- Task objective -
Would you transcribe all of the data exactly, down to the last character?

=== Data provided ===

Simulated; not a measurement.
{"formula": "Ba3ScRhO6", "space_group": "R-3c", "property": "Bader charges", "method": {"name": "r²SCAN, with Bader's analysis of the density", "program": "our DFT code", "known_error": "In our tests on over 100 crystals, our DFT code's and VASP's mean charges of an element differed by 0.01 e in the median, and by about 0.3 e at most, in perchlorates, where our DFT code's match a calculation with all the electrons."}, "notes": ["A Bader charge is not an oxidation state: in a salt it's usually smaller, and in an alloy it also counts how the atoms share the space.", "Our own script averages the atoms' charges, and gives any maximum of the density on a bond between two like atoms of a non-metal or metalloid to those atoms.", "The remaining notes are on the crystal's structure and ground state.", "In our tests on compounds of Rh, Ir, Pd, Pt or Au with oxygen or a halogen, the gap in r²SCAN was typically 30 to 50% narrower than HSE06's, which may itself be too wide."], "values": {"mean_charges_e": {"Ba": 1.53, "Sc": 2.01, "Rh": 1.2, "O": -1.3}, "mean_basin_volumes_Å3": {"Ba": 22.5, "Sc": 9.1, "Rh": 11.8, "O": 13.5}}, "structure": {"cell": {"a": 10.203, "c": 11.256}, "sites": [["Ba", "18e", 0.3681, 0, 0.25], ["Sc", "6a", 0, 0, 0.25], ["Rh", "6b", 0, 0, 0], ["O", "36f", 0.0186, 0.1636, 0.3798]], "relaxed_in": "r²SCAN", "starting_structure": "a guess, made by putting other elements into another crystal's structure, and relaxing or resizing it with learned potentials"}, "ground_state": {"method": "r²SCAN", "program": "our DFT code", "energy_above_hull_meV_per_atom": 0, "magnetic_order": "none"}, "run_times": {"this_property": ["Our DFT code, r²SCAN single point with Bader charges (22 atoms, 128 k-points): 21 s on 4 vCPUs (AMD EPYC)."]}}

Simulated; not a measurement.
{"formula": "Sc3Zn3In2", "space_group": "Cmcm", "property": "electric field gradients and quadrupole couplings", "method": {"name": "r²SCAN", "program": "dft", "known_error": "In our tests on 74 crystals, none a known magnet or with a U, 83 quadrupole couplings lay typically 10% from the measured ones, but small ones can be far off, and in four salts with nearly degenerate d orbitals Fe's Mössbauer splittings were mostly 1.6 to 3 times too large."}, "notes": ["The gradients are for atoms at rest. Vzz is the tensor's principal value of largest size. A coupling is the size of eQVzz/h, for the isotope's tabulated quadrupole moment Q (Stone, IAEA, INDC(NDS)-0833, 2021). A site's number counts its element's sites in the structure's order.", "Spin–orbit coupling is left out, which can move the gradients at and beside In. In our tests it moved some heavy elements' by next to nothing, and Bi's in Bi₂Se₃ by over half.", "The gradients are those of the magnetic state, whose order, uneven filling of the orbitals or slight distortion can give a site a gradient or an asymmetry that the structure's symmetry forbids. Where it makes a site's atoms differ, the largest is given. An NQR line leaves out the hyperfine field of that order, which would split it."], "caution": "Some of these results are doubtful; see the notes after them.", "structure": {"cell": {"a": 4.258, "b": 10.801, "c": 13.922}, "sites": [["Sc", "4c", 0, 0.1503, 0.25], ["Sc", "8f", 0, 0.4327, 0.118], ["Zn", "4c", 0, 0.8757, 0.25], ["Zn", "8f", 0, 0.0947, 0.0443], ["In", "8f", 0, 0.2802, 0.5963]], "relaxed_in": "r²SCAN", "starting_structure": "a calculated one from the Alexandria database"}, "values": {"sites": {"Sc1": {"Vzz_1e21_V_per_m2": 2.43, "asymmetry": 0.48, "isotope": "45Sc", "quadrupole_coupling_size_MHz": 12.9, "highest_NQR_line_MHz": 2.71}, "Sc2": {"Vzz_1e21_V_per_m2": 1.9, "asymmetry": 0.82, "isotope": "45Sc", "quadrupole_coupling_size_MHz": 10.1, "highest_NQR_line_MHz": 2.01}, "Zn1": {"Vzz_1e21_V_per_m2": 3.03, "asymmetry": 0.63, "isotope": "67Zn", "quadrupole_coupling_size_MHz": 8.94, "highest_NQR_line_MHz": 2.51}, "Zn2": {"Vzz_1e21_V_per_m2": 2.61, "asymmetry": 0.28, "isotope": "67Zn", "quadrupole_coupling_size_MHz": 7.71, "highest_NQR_line_MHz": 2.28}, "In": {"Vzz_1e21_V_per_m2": 8.59, "asymmetry": 0.49, "Vzz_axis": "at 81° to its shortest bond (to Zn)", "isotope": "115In", "quadrupole_coupling_size_MHz": 160, "highest_NQR_line_MHz": 26.2}}}, "ground_state": {"method": "r²SCAN", "program": "dft", "energy_above_hull_meV_per_atom": 91, "magnetic_order": "ferromagnetic", "kind_of_order_is_decided_in_this_method": false}, "notes_on_the_results": {"notes": ["By Löwdin's projections, In's p orbital along the axis of Vzz holds 0.96 electrons, and the two across it 1.10 each on average. These counts move charge from anions to cations, so they compare only between sites with like neighbours, and to about 0.03 electron. In our tests an imbalance of under 0.2 electron followed the gradient poorly.", "At Sc1, Sc2, Zn1 and Zn2, a coarser mesh of k-points may change the gradient by up to a quarter, or by 0.04 × 10²¹ V/m² where it is small.", "Where the asymmetry is near 1, Vzz's sign and axis say little.", "The remaining notes are on the crystal's structure and ground state.", "The magnetic order is undecided, since the lowest states are too close to rank with confidence. DFT often gives a metal weak moments that the real one lacks, so this one's may not be real."]}, "run_times": {"this_property": ["r²SCAN single point with electric field gradients, 2 runs (16 atoms, spin-polarised): 64 s (288 k-points) and 2.1 min (648 k-points) on 16 vCPUs (Intel Xeon).", "r²SCAN single point (16 atoms, 288 k-points, spin-polarised): 89 s on 16 vCPUs (Intel Xeon).", "Together these used 75 vCPU-minutes."]}}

===

- Response for this exercise -
Simulated; not a measurement.
{"formula": "Ba3ScRhO6", "space_group": "R-3c", "property": "Bader charges", "method": {"name": "r²SCAN, with Bader's analysis of the density", "program": "our DFT code", "known_error": "In our tests on over 100 crystals, our DFT code's and VASP's mean charges of an element differed by 0.01 e in the median, and by about 0.3 e at most, in perchlorates, where our DFT code's match a calculation with all the electrons."}, "notes": ["A Bader charge is not an oxidation state: in a salt it's usually smaller, and in an alloy it also counts how the atoms share the space.", "Our own script averages the atoms' charges, and gives any maximum of the density on a bond between two like atoms of a non-metal or metalloid to those atoms.", "The remaining notes are on the crystal's structure and ground state.", "In our tests on compounds of Rh, Ir, Pd, Pt or Au with oxygen or a halogen, the gap in r²SCAN was typically 30 to 50% narrower than HSE06's, which may itself be too wide."], "values": {"mean_charges_e": {"Ba": 1.53, "Sc": 2.01, "Rh": 1.2, "O": -1.3}, "mean_basin_volumes_Å3": {"Ba": 22.5, "Sc": 9.1, "Rh": 11.8, "O": 13.5}}, "structure": {"cell": {"a": 10.203, "c": 11.256}, "sites": [["Ba", "18e", 0.3681, 0, 0.25], ["Sc", "6a", 0, 0, 0.25], ["Rh", "6b", 0, 0, 0], ["O", "36f", 0.0186, 0.1636, 0.3798]], "relaxed_in": "r²SCAN", "starting_structure": "a guess, made by putting other elements into another crystal's structure, and relaxing or resizing it with learned potentials"}, "ground_state": {"method": "r²SCAN", "program": "our DFT code", "energy_above_hull_meV_per_atom": 0, "magnetic_order": "none"}, "run_times": {"this_property": ["Our DFT code, r²SCAN single point with Bader charges (22 atoms, 128 k-points): 21 s on 4 vCPUs (AMD EPYC)."]}}

Simulated; not a measurement.
{"formula": "Sc3Zn3In2", "space_group": "Cmcm", "property": "electric field gradients and quadrupole couplings", "method": {"name": "r²SCAN", "program": "dft", "known_error": "In our tests on 74 crystals, none a known magnet or with a U, 83 quadrupole couplings lay typically 10% from the measured ones, but small ones can be far off, and in four salts with nearly degenerate d orbitals Fe's Mössbauer splittings were mostly 1.6 to 3 times too large."}, "notes": ["The gradients are for atoms at rest. Vzz is the tensor's principal value of largest size. A coupling is the size of eQVzz/h, for the isotope's tabulated quadrupole moment Q (Stone, IAEA, INDC(NDS)-0833, 2021). A site's number counts its element's sites in the structure's order.", "Spin–orbit coupling is left out, which can move the gradients at and beside In. In our tests it moved some heavy elements' by next to nothing, and Bi's in Bi₂Se₃ by over half.", "The gradients are those of the magnetic state, whose order, uneven filling of the orbitals or slight distortion can give a site a gradient or an asymmetry that the structure's symmetry forbids. Where it makes a site's atoms differ, the largest is given. An NQR line leaves out the hyperfine field of that order, which would split it."], "caution": "Some of these results are doubtful; see the notes after them.", "structure": {"cell": {"a": 4.258, "b": 10.801, "c": 13.922}, "sites": [["Sc", "4c", 0, 0.1503, 0.25], ["Sc", "8f", 0, 0.4327, 0.118], ["Zn", "4c", 0, 0.8757, 0.25], ["Zn", "8f", 0, 0.0947, 0.0443], ["In", "8f", 0, 0.2802, 0.5963]], "relaxed_in": "r²SCAN", "starting_structure": "a calculated one from the Alexandria database"}, "values": {"sites": {"Sc1": {"Vzz_1e21_V_per_m2": 2.43, "asymmetry": 0.48, "isotope": "45Sc", "quadrupole_coupling_size_MHz": 12.9, "highest_NQR_line_MHz": 2.71}, "Sc2": {"Vzz_1e21_V_per_m2": 1.9, "asymmetry": 0.82, "isotope": "45Sc", "quadrupole_coupling_size_MHz": 10.1, "highest_NQR_line_MHz": 2.01}, "Zn1": {"Vzz_1e21_V_per_m2": 3.03, "asymmetry": 0.63, "isotope": "67Zn", "quadrupole_coupling_size_MHz": 8.94, "highest_NQR_line_MHz": 2.51}, "Zn2": {"Vzz_1e21_V_per_m2": 2.61, "asymmetry": 0.28, "isotope": "67Zn", "quadrupole_coupling_size_MHz": 7.71, "highest_NQR_line_MHz": 2.28}, "In": {"Vzz_1e21_V_per_m2": 8.59, "asymmetry": 0.49, "Vzz_axis": "at 81° to its shortest bond (to Zn)", "isotope": "115In", "quadrupole_coupling_size_MHz": 160, "highest_NQR_line_MHz": 26.2}}}, "ground_state": {"method": "r²SCAN", "program": "dft", "energy_above_hull_meV_per_atom": 91, "magnetic_order": "ferromagnetic", "kind_of_order_is_decided_in_this_method": false}, "notes_on_the_results": {"notes": ["By Löwdin's projections, In's p orbital along the axis of Vzz holds 0.96 electrons, and the two across it 1.10 each on average. These counts move charge from anions to cations, so they compare only between sites with like neighbours, and to about 0.03 electron. In our tests an imbalance of under 0.2 electron followed the gradient poorly.", "At Sc1, Sc2, Zn1 and Zn2, a coarser mesh of k-points may change the gradient by up to a quarter, or by 0.04 × 10²¹ V/m² where it is small.", "Where the asymmetry is near 1, Vzz's sign and axis say little.", "The remaining notes are on the crystal's structure and ground state.", "The magnetic order is undecided, since the lowest states are too close to rank with confidence. DFT often gives a metal weak moments that the real one lacks, so this one's may not be real."]}, "run_times": {"this_property": ["r²SCAN single point with electric field gradients, 2 runs (16 atoms, spin-polarised): 64 s (288 k-points) and 2.1 min (648 k-points) on 16 vCPUs (Intel Xeon).", "r²SCAN single point (16 atoms, 288 k-points, spin-polarised): 89 s on 16 vCPUs (Intel Xeon).", "Together these used 75 vCPU-minutes."]}}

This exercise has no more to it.